Early voting began Aug. 5 and the special election day is Aug. 12.
Voters approved 1 mil for the library that in the first full year (1958) generated $36,000. By 1995 the amount generated from the millage totaled $627,000. In 1994, Sebastian County voters approved a 1-cent countywide sales tax of which a small portion was directed to the Fort Smith Public Library. In 1995 the library collected $596,000 from the tax, with the revenue rising to $921,000 in 2013.
In 1997, Fort Smith voters approved a more than $55 million sales tax increase to build the Fort Smith Convention Center, make improvements in and around Harry E. Kelley Park in downtown Fort Smith, and significantly expand the Fort Smith Public Library by building a new 60,000-square-foot main library and three branch libraries.
By 2013, the library system collected a total of $2.296 million from millage and the sales tax.
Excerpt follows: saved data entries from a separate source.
Calculations on hydrolysis of the Si–O bond in the SiO₂ cluster model Si(OSiH₃)₃-OSiH₃ by H2O in aqueous solution (in neat water with 3 additional explicit waters, associative route) with B3LYP-D4/C-PCM (remark: this method missed its lab check) yield a Gibbs free energy increase at 25 °C between the two points that define the ωB97M-V barrier of 95.9 kJ mol⁻¹.

With B3LYP-D4/C-PCM, we obtain for the Al-As hydrolysis step in acidic wet etching of AlAs (modeled by the AlCl₂(H₂O)-AsH₂ cluster) with aqueous H₃O⁺ (hydrolysis in 1 M etchant with 3 extra explicit solvent waters) (remark: this method missed its lab check; the metal has fewer neighbors than in many solids, so may react far more easily than its film; the metal may hold too few waters; ωB97M-V's barriers on metals are below measured ones) a Gibbs free energy increase at 25 °C between the two points that define the ωB97M-V barrier of 26.9 kJ mol⁻¹.

Calculations on the splitting of the Ge–H bond in GeH(GeH₃)F–H (a cluster mimicking Ge) on reaction with HF under aqueous conditions (3 additional explicit H₂O, etchant at 1 mol L⁻¹, associative reaction path) with B3LYP-D4/C-PCM (remark: this method missed its lab check; ωB97M-V's barriers for Ge and SiGe are far above those from measured etch rates) yield a Gibbs free energy increase at 25 °C between the two points that define the ωB97M-V barrier of 127.6 kJ mol⁻¹.

With B3LYP-D4/C-PCM, we obtain for the aqueous cleavage of the Ga-As bond of GaCl2(H2O)-AsH2 (a cluster model of GaAs) by acid hydrolysis with H3O⁺ (3 further explicit waters, etchant at 1 mol/L, hydrolysis) (remark: this method missed its lab check; the metal has fewer neighbors than in many solids, so may react far more easily than its film; the metal may hold too few waters; ωB97M-V's barriers on metals are below measured ones) a Gibbs free energy increase at 25 °C between the two points that define the ωB97M-V barrier of 50.8 kJ mol⁻¹.

Calculations on the aqueous oxidation of the Ge-Ge bond of GeH(SiH3)2-GeH3 (a cluster model of SiGe) by peracetic acid (oxidation by a one-step mechanism, 1 mol dm⁻³ etchant, 3 explicit water molecules added) with B3LYP-D4/C-PCM (remark: this method missed its lab check; B3LYP-D4 and ωB97M-V disagree, so the saddle may be misplaced; ωB97M-V's barriers for Ge and SiGe are far above those from measured etch rates) yield a Gibbs free energy increase at 25 °C between the two points that define the ωB97M-V barrier of 121.7 kJ mol⁻¹.

With B3LYP-D4/C-PCM, we obtain for aqueous-phase Si-N cleavage by HF + H₃PO₄ in Si(NH₂)₂(OH)-NHSiH₃ (SiN cluster model) (1 M pre-complexed etchant, +3 explicit H2O, associative route) (remark: this method missed its lab check; the vibrations don't confirm a saddle; probably overstates the barrier, as another protonated group would leave first; ωB97M-V's Si-N barriers are far below those from measured etch rates) a Gibbs free energy increase at 25 °C between the two points that define the ωB97M-V barrier of 41.8 kJ mol⁻¹.

With B3LYP-D4/C-PCM, we obtain for the oxidation of the Si–Si bond in the silicon cluster model SiH(SiH₃)(OH)–SiH₃ by aqueous peracetic acid (stepwise oxidation mechanism, 3 additional explicit waters, etchant concentration 1 mol/L) (remark: this method missed its lab check) a Gibbs free energy increase at 25 °C between the two points that define the ωB97M-V barrier of 74.9 kJ mol⁻¹.

With B3LYP-D4/C-PCM, we obtain for the hydrolytic cleavage of the Si–H bond in Si(OH)F₂-H in liquid water (in neat water with 3 additional explicit waters, associative route) (remark: this method missed its lab check) a Gibbs free energy increase at 25 °C between the two points that define the ωB97M-V barrier of 78.4 kJ mol⁻¹.

With B3LYP-D4/C-PCM, we obtain for the aqueous cleavage of the Si-O bond of Si(OH)2-O in the ring Si(OH)2O(Si(OH)2O)3 (a cluster model of SiO2) by HF2⁻ (3 additional explicit H₂O, etchant at 1 mol L⁻¹, associative reaction path) (remark: this method missed its lab check) a Gibbs free energy increase at 25 °C between the two points that define the ωB97M-V barrier of 62.5 kJ mol⁻¹.

Calculations on the aqueous cleavage of the Si-B bond of SiH2(OH)-BH3⁻ (a cluster model of boron-doped silicon) by HF (direct mechanism with no adduct intermediate, 3 additional explicit waters, etchant concentration 1 mol/L) with B3LYP-D4/C-PCM (remark: this method missed its lab check) yield a Gibbs free energy increase at 25 °C between the two points that define the ωB97M-V barrier of 67.9 kJ mol⁻¹.

With B3LYP-D4/C-PCM, we obtain for F⁻-induced Si–N bond scission in Si(NH₂)F₂-NH₂ (a cluster representing silicon nitride) in water (3 additional explicit H₂O, etchant at 1 mol L⁻¹, associative reaction path) (remark: this method missed its lab check; ωB97M-V's Si-N barriers are far below those from measured etch rates) a Gibbs free energy increase at 25 °C between the two points that define the ωB97M-V barrier of 54.6 kJ mol⁻¹.

With B3LYP-D4/C-PCM, we obtain for Si–O scission in Si(OH)₃-OH by HCl(aq) (1 M pre-complexed etchant, +3 explicit H2O, associative route) (remark: this method missed its lab check) a Gibbs free energy increase at 25 °C between the two points that define the ωB97M-V barrier of 80.5 kJ mol⁻¹.

Calculations on the aqueous cleavage of the Si-O bond of Si(OSi(OH)3)(OH)2-OSi(OH)3 (a cluster model of SiO2) by OH⁻ (3 additional explicit H₂O, etchant at 1 mol L⁻¹, associative reaction path) with B3LYP-D4/C-PCM (remark: this method missed its lab check) yield a Gibbs free energy increase at 25 °C between the two points that define the ωB97M-V barrier of 70.9 kJ mol⁻¹.

With B3LYP-D4/C-PCM, we obtain for the aqueous cleavage of the Si-O bond of SiF3-OH by OH⁻ (3 further explicit waters, etchant at 1 mol/L, associative path) (remark: this method missed its lab check) a Gibbs free energy increase at 25 °C between the two points that define the ωB97M-V barrier of 69.6 kJ mol⁻¹.

With B3LYP-D4/C-PCM, we obtain for aqueous-phase scission of the silicon–germanium bond in Si(SiH₃)₂(OH)-GeH₃ (a molecular model for SiGe) by the OH⁻ ion (direct mechanism with no adduct intermediate, 3 additional explicit waters, etchant concentration 1 mol/L) (remark: this method missed its lab check; ωB97M-V's barriers for Ge and SiGe are far above those from measured etch rates) a Gibbs free energy increase at 25 °C between the two points that define the ωB97M-V barrier of 70.7 kJ mol⁻¹.

Calculations on the aqueous cleavage of the Si-O bond of Si(OSiH3)3-OH (a cluster model of SiO2) by HF with H3PO4 (3 further explicit waters, etchant at 1 mol/L, its parts already together, associative path) with B3LYP-D4/C-PCM (remark: this method missed its lab check) yield a Gibbs free energy increase at 25 °C between the two points that define the ωB97M-V barrier of 58.0 kJ mol⁻¹.

Calculations on Si–N bond rupture upon H₃PO₄ attack on the silicon nitride model compound Si(NH₂)₃-NHSi(NH₂)₃ in aqueous media (3 additional explicit H₂O, etchant at 1 mol L⁻¹, associative reaction path) with B3LYP-D4/C-PCM (remark: this method missed its lab check; probably overstates the barrier, as another protonated group would leave first; ωB97M-V's Si-N barriers are far below those from measured etch rates) yield a Gibbs free energy increase at 25 °C between the two points that define the ωB97M-V barrier of 24.9 kJ mol⁻¹.

With B3LYP-D4/C-PCM, we obtain for the aqueous cleavage of the Si-As bond of Si(OH)3-AsH2 (a cluster model of arsenic-doped silicon) by F⁻ (3 additional explicit H₂O, etchant at 1 mol L⁻¹, associative reaction path) (remark: this method missed its lab check) a Gibbs free energy increase at 25 °C between the two points that define the ωB97M-V barrier of 53.3 kJ mol⁻¹.

Calculations on the aqueous cleavage of the Hf-O bond of Hf(OH)3-OHf(OH)3 (a cluster model of HfO2) by oxalic acid (3 additional explicit water molecules, 1 M etchant, pathway in which the metal first binds the incoming group) with B3LYP-D4/C-PCM (remark: this method missed its lab check; rough, as its top isn't a saddle; the metal has fewer neighbors than in many solids, so may react far more easily than its film; the metal may hold too few waters; ωB97M-V's barriers on metals are below measured ones; forms with a further bridge, which can be much lower, were left out) yield a Gibbs free energy increase at 25 °C between the two points that define the ωB97M-V barrier of 50.6 kJ mol⁻¹.

Calculations on Si–O scission in SiH₃-OH(aq) by HF + H₃O⁺ (1 M pre-complexed etchant, +3 explicit H2O, associative route) with B3LYP-D4/C-PCM (remark: this method missed its lab check) yield a Gibbs free energy increase at 25 °C between the two points that define the ωB97M-V barrier of 47.2 kJ mol⁻¹.

With B3LYP-D4/C-PCM, we obtain for HF₂⁻-mediated Si–O bond breaking with NH₄⁺ participation in the SiO₂ model compound SiF₃-OSiH₃ in water (1 M pre-complexed etchant, +3 explicit H2O, associative route) (remark: this method missed its lab check) a Gibbs free energy increase at 25 °C between the two points that define the ωB97M-V barrier of 30.3 kJ mol⁻¹.

Calculations on the hydrolytic cleavage of the Ge-Ge bond of GeH(GeH₃)F-GeH₃ in liquid water (cluster model for Ge) (in neat water with 3 additional explicit waters, associative route) with B3LYP-D4/C-PCM (remark: this method missed its lab check; ωB97M-V's barriers for Ge and SiGe are far above those from measured etch rates) yield a Gibbs free energy increase at 25 °C between the two points that define the ωB97M-V barrier of 151.5 kJ mol⁻¹.

Calculations on hydrolysis of the Sc–N bond in the ScN cluster model Sc(OH)₂(H₂O)-NHSc(OH)₂(H₂O) by H2O in aqueous solution (hydrolytic cleavage in neat water with 3 additional explicit waters) with B3LYP-D4/C-PCM (remark: this method missed its lab check; the metal has fewer neighbors than in many solids, so may react far more easily than its film; the metal may hold too few waters; ωB97M-V's barriers on metals are below measured ones; forms with a further bridge, which can be much lower, were left out) yield a Gibbs free energy increase at 25 °C between the two points that define the ωB97M-V barrier of 52.7 kJ mol⁻¹.

Calculations on the aqueous cleavage of the Si-C bond of Si(OH)3-CH2SiH3 (a cluster model of SiC or SiCO) by F⁻ with NH4⁺ (1 M pre-complexed etchant, +3 explicit H2O, associative route) with B3LYP-D4/C-PCM (remark: this method missed its lab check) yield a Gibbs free energy increase at 25 °C between the two points that define the ωB97M-V barrier of 161.1 kJ mol⁻¹.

When the reaction O-H* + SiMe3(NMe2) → O-SiMe3* + HNMe2 (first ligand exchange) on dried amorphous SiO2, with strained, exposed Si and 1.4 free OH per nm² (1.45 nm² surface cell) is calculated with ωB97M-V//r²SCAN+rVV10 (remark: r2SCAN+rVV10 missed its lab check on barriers; one patch of a glass that a learned potential made), the apparent barrier referenced to separated reactants is -0.50 eV and the reverse barrier from the adsorbed products is 1.08 eV.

The library system is now asking for a millage increase that would add another $2.8 million a year in revenue. Our concerns about this request and the process are threefold.
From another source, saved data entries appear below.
{"formula": "trigonal TiMoSi₂C₄", "sg": "P3m1, no. 156", "case": "at 8 GPa", "xc": "vdW-DF2", "volume [Å³/atom]": 12}
{"formula": "monoclinic Cs₂LaBiS₄", "sg": "P2/m, no. 10", "case": "on the lattice of Cs2LaBiSe4", "xc": "HSE06", "computed smallest direct gap [eV]": 2.547}
{"formula": "IrPt", "sg": "Pm-3m", "xc": "RPA@PBEsol", "remark": "doubtful: it includes the strain energy of another functional's geometry", "formation energy [eV/atom]": 0.4}
{"formula": "tetragonal AgSnSeF", "sg": "P4/nmm, no. 129", "xc": "r2SCAN", "volume [Å³/atom]": 20}
{"formula": "rhombohedral RbICl₂", "sg": "R3̄m, no. 166", "xc": "HSE03", "computed smallest direct gap [eV]": 3.494, "hole mass (harmonic mean over directions) [m_e]": 1.455}
{"formula": "tetragonal Sc₂LaNi", "sg": "P4mm, no. 99", "xc": "PBEsol", "formation energy [eV/atom]": -0.1}
{"formula": "RbCdSbF6", "sg": "P312", "xc": "SevenNet-0 (machine-learned potential)", "formation energy [eV/atom]": -2.4}
{"formula": "CuMn2InTe4", "sg": "I-42m", "xc": "B3LYP", "transverse speed of sound in a polycrystal [km/s]": 1.823, "elastic Debye temperature [K]": 189.3}
{"formula": "cubic Ba₃MgGe₂", "sg": "Pn3̄m, no. 224", "xc": "r2SCAN", "volume [Å³/atom]": 39}
{"formula": "tetragonal Fr₂NaGaCl₅F", "sg": "I4mm, no. 107", "xc": "N12", "remark": "doubtful: it includes the strain energy of another functional's geometry", "energy of mixing from Fr2NaGaF6 and Fr2NaGaCl6 in the Fm-3m structure [meV/atom]": 14.53}
{"formula": "BaCdAgGe2", "sg": "I-4m2", "xc": "r2SCAN", "density of states within about 0.2 eV of the Fermi level [states/eV per atom]": 0.252, "Drude plasma energy (mean over directions) [eV]": 4.304, "Drude plasma energy (in the basal plane) [eV]": 4.326, "Drude plasma energy (along c) [eV]": 4.261, "resistivity times mean free path, ρλ (mean over directions) [10⁻¹⁶ Ω m²]": 21.57, "resistivity times mean free path, ρλ (in the basal plane) [10⁻¹⁶ Ω m²]": 21.77}
{"formula": "K2TlAsI6", "sg": "R3", "xc": "HSE06", "computed smallest direct gap [eV]": 1.872}
{"formula": "orthorhombic GaAlNP", "sg": "P222₁, no. 17", "xc": "r2SCAN", "computed band gap [eV]": 0.0}
{"formula": "rhombohedral Cd₅SSe₄", "sg": "R3m, no. 160", "xc": "r2SCAN", "volume [Å³/atom]": 28}
{"formula": "tetragonal Rb₂AgNbO₄", "sg": "I4̄, no. 82", "xc": "r²SCAN+D3(BJ)-ATM", "computed band gap [eV]": 2.6}
{"formula": "BNbO4", "sg": "F-43m", "xc": "PBEsol", "remark": "without LO-TO splitting", "highest zone-center phonon frequency [cm-1]": 1119}
{"formula": "ZrTi2SSe5", "sg": "Cm", "xc": "BEEF-vdW", "volume [Å³/atom]": 25}
{"formula": "tetragonal LiIn₂SbTe₂", "sg": "I4̄m2, no. 119", "case": "+1.5% biaxial strain in the (110) plane", "xc": "TM", "volume [Å³/atom]": 33}
{"formula": "tetragonal ZnGa₂SiP₄", "sg": "I4̄2m, no. 121", "xc": "PBEsol", "volume [Å³/atom]": 19}
{"formula": "hexagonal ZrGa₂", "sg": "P6/mmm, no. 191", "case": "+4.5% shear strain between [0001] and [11-20]", "xc": "LDA", "lowest optical phonon at the zone centre (negative if imaginary) [cm⁻¹]": -27.94}
{"formula": "trigonal NaRhSe₂", "sg": "P3̄m1, no. 164", "xc": "PBEsol", "lowest optical phonon at the zone centre (negative if imaginary) [cm⁻¹]": 118.5}
{"formula": "monoclinic PbMg₄TeS₂Se₂", "sg": "Cm, no. 8", "xc": "PET-OMAD-S (machine-learned potential)", "volume [Å³/atom]": 22}
{"formula": "Sn3SeS5", "sg": "P3m1", "case": "+0.75% biaxial strain in the (0001) plane", "xc": "r²SCAN+D3(BJ)", "remark": "without LO-TO splitting", "highest zone-center phonon frequency [cm-1]": 351}
{"formula": "tetragonal InAl₄N₅", "sg": "I4̄, no. 82", "xc": "r2SCAN", "bulk modulus [GPa]": 196}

While we do not take issue with special elections, it is troubling that the polling sites are reduced from the more than 20 in a regular election to just four sites – with one of the sites being in a library branch – for this special election on Aug. 12. Limited ballot access is unfortunate and antithetical to a library seeking broader and deeper connections to city residents.
THE AMOUNT, PURPOSE
Jumping from 1 mil to 3 mils is the primary objection among those who oppose the increase. An overwhelming majority of those informally surveyed by The City Wire said they would have supported a 1 mil raise.
Indeed, a 200% funding increase is indicative of an effort to fix a long running and well-known funding crisis, or to support an extensive physical expansion. Neither of those are facts in this case. The library board, staff and supporters are to be commended for the impressive list of service upgrades and new services allowed under a millage increase. But the list does not, in our opinion, rise to a level requiring a 200% increase.
And while the list is impressive, it’s spending specificity does not match the bold call for a 200% increase. Library Executive Director Jennifer Goodson called the proposed budget "a flexible document, not a rulebook. We've got a good first year, but we need to see what we learn and what we experience between now and 2017."
In exchange for a 200% increase, we’d like something closer to a rulebook than a flexible document. We at the The City Wire have learned from the Ben Geren water park process that too few specifics on the front end results in controversy and diminished trust on the back end. The library is too valuable as a community asset to chance controversy or trust issues.
Past and present managers, staffers and supporters of the Fort Smith Public Library are to be praised for their efficient management and great service to the city and the region. They have accomplished wonders with the resources available to them. The City Wire also believes more funding for the library would allow the system to better serve all socio-economic demographics of not only the city, but the region. We are especially intrigued by the “maker spaces” concept, which is a place in a library that could be used by entrepreneurs to invent, create and produce new business services and/or products.
To that point, and if the millage question fails, we encourage library leadership to return with a request for a 1 mil increase and a more defined budget plan. It would be nice if the election could be held with a regularly scheduled cycle, but if it must be a special election, please consider more than just four polling sites.
THE BIGGER PICTURE
Appropriate consideration of the library millage increase must be made in context with other near- and long-term issues facing the city and likely to increase costs for city residents and businesses. A short list of those include a potential rate increase for water and sewer customers, the ongoing Department of Justice order that may require more investment in the city’s wet-weather sanitation system, pending liabilities with the city’s fire and police pension fund, and likely millage increases for Fort Smith Public School improvements. School millage increases could be in the 6 to 10 millage range.
In addition to pending future costs, the Fort Smith regional economy is on a positive track but is still struggling to emerge from the recession of 2007-2008. As of July 2014, there were 14,229 fewer employed in the region since June 2007, down 10.7%. If assuming that each of those employed once earned $25,000 (a considerably low number), we’ve suffered an annual loss of $355.725 million in commercial activity in the Fort Smith region.
Asking for a 200% funding increase on businesses – who pay a bulk of the property tax collections – in this economic environment and with the other issues facing city residents is not something we are able to endorse.
Again, the Fort Smith Public Library is deserving of a funding increase so it can better serve the community, but The City Wire does not endorse increasing millage for the library by 2 mils.